• [READING TEXT]:
________________________________________

Lebanese-Australian Aheda Zanetti first came to the public’s attention when her controversial line of swimwear got caught up in a media storm last month. “Islamic swimsuit ban causes a splash,” “Burqini row opens new chapter in Muslim culture war” the salacious headlines read. What was once a niche online swimwear company known only to an intimate circle of Muslims living in Australia soon became an international sensation.

The story of the French woman who wore an all-in-one bathing suit to a public pool back in August created a debate that seemed to be centered more on the troubling Western view of Islam than the unconvincing hygiene argument cited by French officials; a debate which the burqini’s creator, Lebanon-born Zanetti, says she was not prepared for.
Born in the northern coastal city of Tripoli in the late 1960s, the woman behind the original burqini brand “Ahiida” grew up in a conservative  Muslim family in Lebanon, where she says many women had deep-seated anxieties about swimming in public due to religious prohibitions.
Zanetti tells The Daily Star that after moving to Australia early in her childhood this problem did not go away. Instead, being a Muslim Arab woman in an open and liberal country presented its own challenges. “As an active person who liked to participate in community activities and sport, I found myself restricted due to cultural and religious beliefs,” she says. “I think this is what spurred me to design something that would change that.”
What resulted was the lightweight polyester head-to-toe bathing suit that the media would come to so affectionately dub the “burqini.” The garment Zanetti designed was the first swimwear of its kind to respect Islamic values at the same time as enhancing the lifestyle of the active Muslim female.
Zanetti says the summer controversy did nothing but boost her already thriving business and provided the coverage she needed to help reach the world’s many Muslim women worried about public swimming. One month on she says she is still going through the order forms and letters of support that bombarded her inbox.
“When it all blew up I had anxiety attacks,” she laughs. “The media attention was just unbelievable.” Zanetti received 60 messages overnight, 60 percent of which were from non-Muslims wanting to cover up, and her small business was soon under strain from the global demand. “It goes to show there is a real market for the burqini among all kinds of women.”
She says she is over the moon with how well her business has been doing and is proud that people from her birthplace in particular are taking an interest. “I have a lot more direct customer inquiries now and loads more interest from Lebanese clients than I did before this whole thing.

________________________________________

• [TASK DETAILS]:
According to the article on the burqini's creator, in which city was Aheda Zanetti born?

________________________________________

DFT results

Within ωB97X-D3(BJ), gaseous Si(allyl)(OMe)3 (name: (allyl)trimethoxysilane) is found to have a smallest O-Si-allyl angle of 94 degrees and a largest O-Si-allyl angle of 132 degrees.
Computed values

According to HSEsol, RbTlCl2 (space group Pmma) has a theoretical smallest direct gap of 3.51 eV, a bandgap calculated with spin–orbit coupling (SOC) of 3.22 eV, a ρ of 4.90 g cm⁻³ and an energy relative to competing phases of 29 meV per atom.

HSE06 gives CsBaCuF<sub>6</sub> [C2/m] a calculated E<sub>g</sub>^dir of 3.06 eV.
HSE06 gives YbAg<sub>2</sub>Sn [Fm-3m] a calculated energy band gap of 0.00 eV.
r2SCAN gives Pd<sub>5</sub>PtAs [P4/mmm] a volume-specific absorption cross-section σ<sub>abs</sub>/V of a small sphere in H₂O (400–700 nm) of 17 μm²/μm³ and a volume-specific absorption cross-section σ<sub>abs</sub>/V of a small sphere in H₂O (700–1350 nm) of 4.6 μm²/μm³.
r²SCAN+rVV10 predicts that YScSbTe [R3m] has a net magnetic moment μ of 0.14 μB per atom.
r²SCAN+U gives Bi2NiPdO6 [P21/c] an E<sub>hull</sub> of 25 meV atom⁻¹, a mass density of 9.20 g cm⁻³ and a formation energy per atom including spin-orbit coupling of -1.016 eV/atom.
r²SCAN+rVV10 gives C<sub>14</sub>H<sub>8</sub>Cl<sub>2</sub>N<sub>2</sub>O<sub>4</sub> [P-1] a number of 2p electrons per carbon atom in filled states of 2.5, a normalized first moment of the occupied C 2p projected density of states about the VBM of -5.57 eV, a number of 1s electrons per hydrogen atom in filled states of 0.6, a normalized first moment of the occupied H 1s projected density of states about the VBM of -6.49 eV, a number of 2p electrons per oxygen atom in filled states of 4.6 and a normalized first moment of the occupied O 2p projected density of states about the VBM of -4.55 eV.
r2SCAN predicts that Ta<sub>2</sub>RuB<sub>2</sub> [P4/mnc] has an unscreened free-electron (Drude) plasma energy of 3.20 eV, a minimum unscreened plasma energy over polarizations of 3.08 eV, a solar absorptance at zero transmittance of 44 %, a visible transmittance T<sub>vis</sub> at a film thickness of 10 nm of 22 %, a hyperbolic spectral bandwidth Δ(ħω) of 0.00 eV and an average interband dielectric loss factor ε″ over the 800–2500 nm band of 39.
r2SCAN predicts that Y3RuAl3 [C2/m] has a mean Bader charge on yttrium atoms of 1.51 e, a mean Bader charge on ruthenium atoms of -3.15 e and a mean Bader charge on aluminum atoms of -0.46 e.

PBE run on Fe2Ni in I4/mmm finished: net magnetic moment μ = 1.89 μ_B/atom
PBE run on Mg6ZnSe7 in R-3m finished: electron effective mass = 0.32 m0
r²SCAN run on SrAuAs in P63/mmc, +1.5% equibiaxial strain in (10-10) finished: average volume per atom = 25.3 Å^3/atom
LDA run on NbW2MoSe8 in P3m1 finished: mean density of states in a window of roughly ±0.4 eV centred on EF = 0.217 states/eV per atom
HSE06@PBE run on CSi5N8 in I-4, -1.5% strain along [001], no Poisson relaxation finished: computed minimum direct band gap = 4.080 eV
r²SCAN run on beta-Cu2HgI4 in I-42m, biaxially strained by +2.4% in the (100) plane, cell otherwise fixed finished: mean NN distance = 2.666 angstrom, shortest center-to-vertex distance in the I coordination polyhedron = 2.631 angstrom, longest I bond length in the first coordination shell = 2.876 angstrom
LAK run on SrCaScGeO6 in F-43m finished: mean density of states in a window of roughly ±0.2 eV centred on EF = 0.463 states/eV per atom
PBE run on MgS in P63mc, initial symmetry P63mc finished: computed E_gap = 3.48 eV
PBE+D3(BJ) run on GaN finished: direction-averaged hole mass mh (harmonic mean) = 0.433 m0 [measured: hole mass = 0.6 m_e (300 K)]
PBE run on InCuAl2O4 in P-6m2 finished: cell length a = 2.912 angstrom, lattice parameter c = 12.21 angstrom, density = 5.490 g/cm3, mean NN distance = 1.960 angstrom
PBE run on MgCdTe2 in P3m1 finished: computed minimum direct band gap = 1.242 eV
revPBE run on Ga3V3N8 in P-6, uniaxial strain ε = +1.6% along [11-20] (remark: doubtful: it includes the strain energy of another functional's geometry) finished: total energy per atom referenced to zero strain = -1.374 meV/atom
GFN1-xTB (tight binding) run on Ga5P4As in R3m, at 1 GPa finished: average volume per atom = 22.4 Å^3/atom
PBEsol run on PrLiOS in P4/nmm finished: maximum site-projected spin moment = 1.871 μB
PBEsol run on Ti2VCu3 in P3m1, at 15 GPa finished: cell length a = 2.538 angstrom, lattice parameter c = 13.11 angstrom, density = 7.660 g/cm3, mean NN distance = 2.521 angstrom, mean V-site bond distance (CN = 12) = 2.602 angstrom
PBEsol run on CaCd2P2 in P-3m1 (remark: doubtful) finished: static relative permittivity = 22.0
PBEsol run on Si2GeO6 in C222, biaxially strained by -2.4% in the (001) plane, cell otherwise fixed finished: average in-plane normal stress (+ tensile, − compressive) = -6.115 GPa
PBEsol run on CuIn2SnO6 in P-6m2, +1% biaxial strain in the (0001) plane finished: net magnetic moment μ = 0.10 μ_B/atom
rVV10 run on FePt2 in P-3m1, on the lattice of FeCo2 finished: net magnetic moment μ = 0.87 μ_B/atom
rev-vdW-DF2 run on diamond (C) finished: Voigt–Reuss–Hill shear modulus = 516.6 GPa, E_VRH = 1110 GPa, ΔE relative to R-3m = 34.98 meV/atom, Poisson's ratio (Voigt–Reuss–Hill average) = 0.074, Vickers hardness HV from an empirical formula = 78.02 GPa [measured: shear modulus = 532.6 GPa (diamond, single crystal, GHz-ultrasonic interferometry), Young's modulus = 1000 GPa (diamond, 298 K), Poisson's ratio = 0.07 (diamond, CVD), hardness = 8000 kgf/mm² (diamond)]
PET-OMat-S (machine-learned potential) run on AuAgIn6 in R-3m finished: average volume per atom = 26.7 Å^3/atom
vdW-DF run on HfSSe in P3m1 finished: average volume per atom = 25.8 Å^3/atom
PBE run on K2WAgBr6 in Fm-3m, at 4 GPa finished: mean density of states in a window of roughly ±0.2 eV centred on EF = 1.053 states/eV per atom
PBE run on WSeTe in P-3m1 (remark: doubtful: it includes the strain energy of another functional's geometry) finished: formation enthalpy = -0.27 eV/atom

Computed values

SrCaMnNbO6 (I-4m2) | r2SCAN+U | average Bader volume per Sr atom: 15.9 Å^3 | average Bader volume per Ca atom: 12.9 Å^3 | average Bader volume per Mn atom: 7.3 Å^3 | average Bader volume per Nb atom: 8.5 Å^3 | average Bader volume per O atom: 13.1 Å^3
La3Ni7Au2 (R-3m) | r²SCAN | La 5d partial density of states at the Fermi level per eV per La atom: 0.50 | La 4f partial density of states at the Fermi level per eV per La atom: 0.059 | Ni 3d partial density of states at the Fermi level per eV per Ni atom: 0.49 | Au 5d partial density of states at the Fermi level per eV per Au atom: 0.079
KCe2Cl6 (C2/c) | r2SCAN+U | first-neighbor distance r(Ce–Cl): 2.89 angstrom | first-neighbor distance r(K–Cl): 3.16 angstrom
Cs2Na2PuS4 (C2/m) | r2SCAN+rVV10 | 5p-projected electron count per Cs site in the occupied bands: 5.9 | centroid of the occupied Cs 5p PDOS (E_VBM = 0): -8.04 eV | 6d-projected electron count per Pu site in the occupied bands: 2.3 | 5f-projected electron count per Pu site in the occupied bands: 5.0 | centroid of the occupied Pu 5f PDOS (E_VBM = 0): -1.06 eV | 3p-projected electron count per S site in the occupied bands: 4.9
Formula; Space group; expt.; Method; Heat of formation [eV/atom]
Pm2ScRhO6; P21/c; -; DFT-r2SCAN; -3.09
InSr2TeO6; P21/c, monoclinic; -; DFT-r2SCAN; -2.17
Al5RuZr; P4/mmm, tetragonal; -; DFT-r2SCAN; -0.59
In3Ti5; Fmmm, orthorhombic; -; DFT-r2SCAN; -0.20
Fr2In2Te6O16; P-1, triclinic; -; DFT-r2SCAN; -1.38
MgNa3Cs3Br8; R-3m, rhombohedral; -; r2SCAN+rVV10; -1.83
Ba(ClO3)2; Fdd2; Ba(ClO3)2 (phase not stated): formation enthalpy = -176.6 kcal/mol, or -0.8509 eV/atom (291 K); DFT-r2SCAN; -0.87
NaCmPo2; R-3m, rhombohedral; -; r2SCAN+rVV10; -1.20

Task: estimate the PBEsol result for MoSi2-type FeAl2 in I4/mmm.
Answer: theoretical VBM–CBM gap 0.0 eV

Q: What does rSCAN give for tetragonal BaO3Ti?
A: The theoretical VBM–CBM gap is 2.4 eV.
In the lab, BaO3Ti (P4mm) shows a band gap of 3.05 eV (approximate value).

Task: estimate the PBE0 result for Ga2AlP2Sb in P3m1.
Answer: theoretical VBM–CBM gap 1.1 eV

Q: What does PBEsol give for AlPd3 in Pm-3m?
A: The theoretical VBM–CBM gap is 0.0 eV.

Task: estimate the HSE06@PBE result for HfO4Si in P-3m1.
Answer: theoretical VBM–CBM gap 5.5 eV
In the lab, HfO4Si (amorphous) shows a band gap of 6.0 eV.

Task: estimate the HSE06@PBE result for a two-dimensional (2D) nanosheet of BiS3Sb (+0.8% biaxial strain in its plane).
Answer: theoretical VBM–CBM gap 1.3 eV

Task: estimate the RPBE result for C4Ge2Pb3Si3 in P3m1 (at 20 GPa).
Answer: theoretical VBM–CBM gap 0.0 eV

Task: estimate the SCAN result for GeHf5N8 in Pm.
Answer: theoretical VBM–CBM gap 1.7 eV

Task: estimate the PBEsol result for BaCuF4 in Cmc21 (+2% uniaxial strain along [100], other dimensions held).
Answer: theoretical VBM–CBM gap 0.0 eV

Q: What does PBE0@PBE give for Mg6S4SeTe in P3 (-3.6% biaxial strain in the (0001) plane, other dimensions held)?
A: The theoretical VBM–CBM gap is 4.5 eV.

Q: What does GW (G₀W₀@PBE) give for ordered Si0.875Ge0.125 in P-43m (+2.4% biaxial strain in the (001) plane, other dimensions held)?
A: The theoretical VBM–CBM gap is 0.8 eV.

Task: estimate the PBE+D3(BJ) result for FK in Fm-3m (+1% uniaxial strain along [111]).
Answer: theoretical VBM–CBM gap 6.1 eV
Experimentally, unstrained FK (rock salt, Fm-3m) has a band gap of 10.8 eV (mostly low-temperature values).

________________________________________

• [SOLUTION FOR THIS TASK]:
Tripoli, a northern coastal city in Lebanon.